Johnson playing wherever he’s needed in IU secondary

He plays cornerback and safety, even a little Husky, too.

How does Jamar Johnson do it?

“I got that Florida-boy swag,” he said. “It’s just natural.”

It’s true. What Johnson has been asked to do during his first few months at Indiana isn’t anything new. The freshman defensive back played every secondary position at Riverview High School in Sarasota, Fla., in addition to moonlighting at receiver and on special teams.

The jump to college football often means a chance for young, versatile prospects to specialize. For Johnson, coming to IU meant an opportunity to impact the Hoosiers’ defense in a handful of ways.

Just like he’s always done.

“It keeps me on my toes,” Johnson said.

And it keeps a whole bunch of options available for IU coach Tom Allen, who has moved Johnson around the defensive backfield as needed through the first month of the season.

While recruiting Johnson, Allen and his staff saw Johnson’s versatility for what it was — a chance to get creative. At 6-foot-1, 200 pounds, Johnson has the physical tools and athleticism to adequately cover receivers in space, while also making stops against bigger-bodied running backs.

It’s an unusual, diverse workload for someone so young, but through six games, Johnson is demonstrating he can handle it.

“That’s uncommon,” Allen said. “It’s rare to have a guy that can do that physically. We don’t have too many on our team that I can say, ‘Hey, this guy can play five different spots in the secondary.’ When did we figure that out? Once he got here.”

Although Allen and his staffers are limited in what they can watch and do with players during the summer, IU’s strength and conditioning staff passed along glowing reports about Johnson’s athleticism and the way his frame was growing.

Throughout the recruiting process, Indiana’s coaches believed Johnson had the physical tools to play wherever he was needed in the secondary.

His first summer on campus confirmed it.

“The first couple days we saw him work out in the summer (was when we knew),” safeties coach Kasey Teegardin said. “Just the way he moves his body. He carries 200 pounds really well, but he’s very fast. He’s very athletic.

“We tried to put him through a little bit of a workout, and when he came out guys were like, ‘Did he even do anything in that?’ He’s just a natural freak. He’s a five-tool player. That’s honestly how we view him. We feel he can play all five positions on the back end.”

Johnson began working at safety during fall camp, then moved to Husky — IU’s hybrid safety/linebacker position — last week. An automatic targeting suspension for Marcelino Ball and an injury suffered by Cam Jones thinned the ranks at the latter, leaving Johnson as one of Indiana’s best options entering Saturday’s game at Rutgers.
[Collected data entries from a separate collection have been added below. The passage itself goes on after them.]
Relaxed surfaces of YFe3 (R-3m)

Miller indices refer to the conventional cell with roughly a = 5.1 Å, c = 24.6 Å. A slab's termination, or an adsorbate's site, needn't be the most stable one. Unless it was free, the lattice is the bulk crystal's, which may come from another functional.

A (0001) slab (36 Fe and 12 Y atoms, net moment 83.3 μB), relaxed in r2SCAN:
48
Lattice="5.1932 0 0 0 8.9948 0 0 0 31.5366" pbc="T T F"
Fe 0 8.976 7.93
Y 2.597 1.534 8.158
Y 0 5.946 8.175
Fe 0 1.523 9.735
Fe 1.29 3.758 9.784
Fe 3.903 3.758 9.784
Fe 2.597 5.999 9.769
Fe 1.306 8.224 9.752
Fe 3.887 8.224 9.752
Fe 0 0.004 11.718
Y 2.597 1.498 11.677
Fe 0 3.021 11.703
Fe 2.597 4.506 11.72
Y 0 6 11.675
Fe 2.597 7.466 11.706
Fe 0 1.512 13.665
Fe 1.294 3.741 13.671
Fe 3.9 3.741 13.671
Fe 2.597 6.006 13.68
Fe 1.312 8.245 13.665
Fe 3.881 8.245 13.665
Y 2.597 1.498 15.164
Y 0 5.998 15.161
Fe 0 2.999 15.762
Fe 2.597 7.495 15.774
Y 0 0.001 16.372
Y 2.597 4.496 16.376
Fe 1.284 2.249 17.872
Fe 3.909 2.249 17.872
Fe 0 4.488 17.857
Fe 1.303 6.753 17.865
Fe 3.89 6.753 17.865
Fe 2.597 8.982 17.872
Fe 2.597 1.495 19.818
Fe 0 3.028 19.83
Fe 0 5.988 19.817
Fe 2.597 7.473 19.834
Y 0 0.002 19.86
Y 2.597 4.494 19.862
Fe 1.29 2.27 21.784
Fe 3.903 2.27 21.784
Fe 0 4.495 21.768
Fe 1.307 6.736 21.753
Fe 3.886 6.736 21.753
Fe 2.597 8.971 21.802
Y 2.597 4.548 23.361
Y 0 8.96 23.378
Fe 2.597 1.518 23.606

A (0001) slab (18 Fe and 6 Y atoms, net moment 41.7 μB), relaxed in r2SCAN with the first 9 atoms held:
24
Lattice="5.1932 0 0 -2.5966 4.4974 0 0 0 30.9402" pbc="T T F"
Fe 0 1.512 13.662
Fe -1.287 3.741 13.662
Fe 1.287 3.741 13.662
Y 2.597 1.499 15.172
Fe 0 2.998 15.768
Y 0 0 16.365
Fe -1.287 2.255 17.874
Fe 1.287 2.255 17.874
Fe 0 4.484 17.874
Fe 0 0 7.914
Y 2.597 1.499 8.108
Fe 0 1.507 9.745
Fe -1.291 3.744 9.745
Fe 1.291 3.744 9.745
Fe 0 0 11.721
Y 2.597 1.499 11.666
Fe 0 2.998 11.694
Y 0 0 19.85
Fe 2.597 1.499 19.827
Fe 0 2.998 19.846
Fe 2.597 0.001 21.769
Fe 1.3 2.248 21.769
Fe 3.894 2.248 21.769
Y 0 0 23.327

A (10-11) slab (54 Fe and 18 Y atoms, net moment 125.4 μB), relaxed in r2SCAN:
72
Lattice="5.1932 0 0 0 16.5111 0 0 0 28.5679" pbc="T T F"
Y 0 0.069 7.906
Y 0 12.938 8.137
Y 2.597 4.664 8.217
Fe 0 6.239 8.196
Fe 2.597 14.641 8.168
Fe 0 8.539 9.109
Fe 2.597 0.295 9.333
Fe 1.28 2.33 9.64
Fe 3.913 2.33 9.64
Fe 1.283 10.635 9.597
Fe 3.91 10.635 9.597
Fe 2.597 12.779 9.845
Fe 0 4.491 9.866
Fe 1.299 6.68 10.145
Fe 3.895 6.68 10.145
Fe 1.257 14.933 10.146
Fe 3.936 14.933 10.146
Fe 2.597 8.743 10.399
Fe 0 0.521 10.677
Y 2.597 4.222 11.446
Y 0 12.483 11.432
Fe 2.597 10.977 11.674
Fe 0 2.769 11.773
Y 0 9.066 12.009
Y 2.597 0.833 12.155
Fe 2.597 7.181 12.378
Fe 0 15.383 12.473
Y 0 5.681 12.694
Y 2.597 13.932 12.684
Fe 2.597 9.364 13.497
Fe 0 1.117 13.592
Fe 1.299 11.41 13.933
Fe 3.894 11.41 13.933
Fe 1.316 3.159 13.972
Fe 3.877 3.159 13.972
Fe 2.597 5.353 14.284
Fe 0 13.608 14.284
Fe 1.316 7.547 14.596
Fe 3.877 7.547 14.596
Fe 1.299 15.807 14.635
Fe 3.894 15.807 14.635
Fe 0 9.589 14.976
Fe 2.597 1.342 15.071
Y 0 5.024 15.874
Y 2.597 13.285 15.884
Fe 0 11.834 16.095
Fe 2.597 3.525 16.19
Y 2.597 9.872 16.413
Y 0 1.64 16.559
Fe 0 7.937 16.795
Fe 2.597 16.239 16.893
Y 2.597 6.484 17.122
Y 0 14.733 17.136
Fe 0 10.184 17.891
Fe 2.597 1.963 18.169
Fe 1.299 4.025 18.423
Fe 3.895 4.025 18.423
Fe 1.257 12.284 18.421
Fe 3.936 12.284 18.421
Fe 0 6.215 18.702
Fe 2.597 14.438 18.723
Fe 1.28 8.375 18.928
Fe 3.913 8.375 18.928
Fe 1.283 0.07 18.971
Fe 3.91 0.07 18.971
Fe 2.597 10.41 19.235
Fe 0 2.166 19.459
Fe 0 4.467 20.372
Y 2.597 6.042 20.351
Fe 2.597 12.576 20.4
Y 0 14.279 20.431
Y 0 10.636 20.662

A (01-12) slab (27 Fe and 9 Y atoms, net moment 63.2 μB), relaxed in r2SCAN:
36
Lattice="5.1932 0 0 0 8.6543 0 0 0 26.5912" pbc="T T F"
Y 0 5.395 7.694
Fe 2.597 0.406 7.818
Fe 1.328 2.527 7.809
Fe 3.865 2.527 7.809
Fe 2.597 6.747 8.546
Fe 2.597 4.304 9.046
Y 0 8.648 9.153
Fe 2.597 1.819 9.786
Y 0 3.264 10.266
Fe 1.258 6.018 10.413
Fe 3.935 6.018 10.413
Fe 2.597 8.128 10.542
Fe 1.283 1.056 11.892
Fe 3.91 1.056 11.892
Fe 0 7.576 11.902
Y 2.597 3.863 12.088
Fe 0 5.252 12.619
Fe 0 2.769 13.296
Y 2.597 7.096 13.296
Fe 0 0.286 13.973
Y 2.597 1.675 14.503
Fe 1.283 4.482 14.699
Fe 3.91 4.482 14.699
Fe 0 6.616 14.689
Fe 2.597 6.065 16.05
Fe 1.258 8.174 16.178
Fe 3.935 8.174 16.178
Y 0 2.274 16.325
Fe 2.597 3.719 16.805
Y 0 5.545 17.438
Fe 2.597 1.234 17.546
Fe 2.597 7.445 18.045
Fe 1.328 3.011 18.782
Fe 3.865 3.011 18.782
Fe 2.597 5.132 18.773
Y 0 0.143 18.897

A (01-15) slab (72 Fe and 24 Y atoms, net moment 165.4 μB), relaxed in r2SCAN:
96
Lattice="10.3863 0 0 2.5966 11.0495 0 0 0 28.5173" pbc="T T F"
Y 2.6 10.929 7.873
Fe 6.405 7.999 8.123
Fe 9.176 8.008 8.116
Fe 3.926 8.015 8.16
Fe 11.652 8.022 8.155
Y 5.186 5.403 8.391
Y 10.392 5.424 8.381
Fe 5.181 9.965 8.889
Fe 10.4 9.971 8.891
Fe 2.474 1.364 9.136
Fe 7.921 1.37 9.13
Fe 2.612 3.996 9.424
Fe 7.778 4.041 9.424
Fe 2.595 6.469 9.64
Fe 7.79 6.551 9.615
Fe 7.789 9.147 9.69
Y 5.195 2.358 9.796
Fe 2.596 8.933 9.917
Y 10.386 2.574 9.993
Fe 6.45 10.945 10.721
Fe 9.125 10.947 10.718
Fe 3.867 10.964 10.682
Fe 11.717 10.969 10.678
Y 5.212 7.939 10.963
Y 10.364 7.94 10.96
Fe 1.28 5.047 11.213
Fe 3.929 5.013 11.197
Fe 6.46 5.023 11.194
Fe 9.104 5.058 11.209
Y 2.611 2.412 11.917
Y 7.775 2.419 11.912
Fe 7.777 6.947 12.082
Fe 2.606 6.971 12.063
Fe 7.787 9.421 12.228
Fe 2.601 9.438 12.317
Fe 5.192 0.964 12.592
Fe 10.387 0.965 12.635
Fe 5.194 3.486 12.91
Fe 10.386 3.506 12.95
Fe 5.198 5.917 13.144
Fe 10.381 5.926 13.147
Y 5.189 10.531 13.33
Y 10.392 10.528 13.309
Fe 3.908 7.886 13.943
Fe 6.479 7.88 13.94
Fe 9.088 7.883 13.933
Fe 11.682 7.889 13.936
Y 7.785 4.944 14.264
Y 2.601 4.951 14.253
Fe 1.298 2.013 14.584
Fe 3.907 2.015 14.577
Fe 6.478 2.009 14.575
Fe 9.09 2.007 14.581
Y 2.591 10.417 15.208
Y 7.794 10.413 15.188
Fe 5.189 3.978 15.373
Fe 10.392 3.97 15.37
Fe 5.192 6.41 15.607
Fe 10.387 6.389 15.567
Fe 5.194 8.931 15.925
Fe 10.385 8.93 15.883
Fe 7.785 0.458 16.2
Fe 2.599 0.474 16.289
Fe 2.609 2.949 16.435
Fe 7.78 2.925 16.454
Y 2.611 7.477 16.605
Y 7.775 7.484 16.601
Fe 1.283 4.837 17.308
Fe 9.106 4.848 17.305
Fe 3.926 4.872 17.323
Fe 6.458 4.883 17.321
Y 5.174 1.956 17.554
Y 10.408 1.955 17.558
Fe 3.858 9.997 17.799
Fe 6.533 10 17.796
Fe 9.115 9.98 17.835
Fe 11.652 9.976 17.839
Y 10.386 7.321 18.524
Fe 7.79 0.963 18.6
Y 5.192 7.538 18.722
Fe 2.597 0.748 18.827
Fe 2.597 3.345 18.902
Fe 7.791 3.426 18.877
Fe 2.609 5.854 19.093
Fe 7.775 5.9 19.093
Fe 2.465 8.525 19.387
Fe 7.913 8.531 19.382
Fe 2.583 10.974 19.626
Fe 7.802 10.98 19.628
Y 5.201 4.493 20.126
Y 10.38 4.471 20.137
Fe 1.21 1.887 20.402
Fe 3.981 1.896 20.395
Fe 6.46 1.88 20.357
Fe 9.121 1.873 20.363
Y 10.383 10.016 20.644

Johnson rose to the call, picking off a pass in the end zone during the second quarter, saving a touchdown. That play earned him this week’s game ball.

“I was on the tight end and I saw he went for the flat route,” Johnson said. “I knew he was going to turn up. I was thinking they’re only trying to get it to three players … so I knew once they had me one-on-one they would try to do a wheel route with him. I got my head around, hopped on it and picked it.”

It wasn’t the first big play Johnson has made for the Hoosiers.

During IU’s Sept. 15 win over Ball State, Johnson had two key blocks on J-Shun Harris’ 86-yard punt return touchdown. His first block allowed Harris to make his move to the outside, before his second flattened two potential tacklers and paved a way for Harris to sprint toward the end zone.

“I remember that,” linebacker Reakwon Jones recalled this week. “We watched it that Monday in the film room. He’s impressive. He does what he can on special teams. Then, when he gets a chance on defense, he comes in and he executes.”

Much like athlete Reese Taylor was recruited to impact both sides of the ball, and running back Stevie Scott was recruited with both offense and defense in mind, Johnson is a further example of the kind of recruiting philosophy Allen preaches.

“You say, ‘Hey, you recruit the best players you can find and you figure out what side of ball you’re going to put ’em on once they get here,'” Allen said. “We kind of thought this guy could play corner or safety, and then you get the element of a husky, which to me, the element of a husky there is a physicality to you. Not just the speed and athleticism, but can he have the girth and the size to be able to tackle Big Ten running backs?”

Johnson seems to fit that mold. Although Allen would like to eventually settle on a spot where he feels Johnson fits best, the IU coach is receptive to using the freshman wherever he’s needed most this season.

So far, Johnson is proving he’s up for the challenge.

In his case, it’s nothing new.

“As long as I’m on the field, I’m good,” Johnson said. “… I try to take advantage of my opportunity, whatever it is — defense, kickoffs, whatever. I just try to go 100 percent.”